As green structures become more widespread so has the variety of wall systems that can be part of the finished products. The materials in these wall systems includes everything from trash plastic to paper, stones and straw.
One designer and builder of alternative wall systems is architect and sculptor Doug Eichelberger, from Larkspur, Colorado. He has constructed buildings on his ranch using four different kinds of wall systems. Only one building was erected using standard stud walls: his house. All other buildings on his property – barns and storage units – were erected using walls built from recycled materials. The three wall systems use baled plastic bottles, baled scrap paper, and loose rocks picked from a field and held fast using gabions.
As Eichelberger sees it, the materials are plentiful and cost little other than the labor required to put them together. There is plenty of information out there about all the trash we create and our wasteful ways, but we are now seeing an expanding archive of viable building solutions.
Eichelberger and other builders believe alternative wall solutions like these offer numerous possibilities for economically depressed areas in the world. The materials are virtually free, excluding transportation.
There are many other alternative wall systems being used, including hay bales, traditional sun-baked adobe bricks – even wall systems that have been constructed from tires. There is even paper. Julee Herdt, an architect at the University of Colorado’s Boulder campus, has worked with the Forest Products Lab in the development of structurally insulated panels, called bioSIPS, that are made from paper.
Catherine Wanek, co-director of Builders Without Borders, recently featured her organization’s straw bale house at the National Botanic Gardens. She is active in Builder Without Borders, an international network of ecological builders who advocate the use of straw, earth and other local, affordable materials in construction. We believe that the solution to homelessness is not merely housing, but individuals and communities trained to house themselves. BWB created a straw bale construction curriculum.

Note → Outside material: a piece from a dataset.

{"compound": "BaGeO3", "space_group": "P-1", "method": "r2SCAN shifted to the HSE06 gap", "refractive index at 589 nm nearly normal to the ac plane": 1.75, "n(589 nm) at 7° from the a axis": 1.76, "refractive index at 589 nm at 4° to the c axis": 1.76}
{"compound": "Zn2PbRb2Se4", "space_group": "C2/m", "method": "r2SCAN+rVV10 shifted to the HSE06 gap", "principal refractive index at 589 nm (axis nearly normal to the ab plane)": 2.59, "real part of the refractive index for E ∥ b at 589 nm": 2.68, "n(589 nm) at 6° from the a axis": 2.72}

Some lab testing on Eichelberger’s plastic bales was completed in 2005 at the University of Colorado. Engineering students completed a number of tests on numerous bales. Their results can be viewed at. http://www.edc-cu.org/ppt/PlasticBales.pdf. Since the wall system required a panelization/ post tension approach, lab tests should be completed on bales configured in those conditions. From those results design loads per span etc. can be established. Further tests could evaluate a bale’s insulative qualities. Stuccoing each side of a bale will capture air between; this dead air becomes that insulative quality.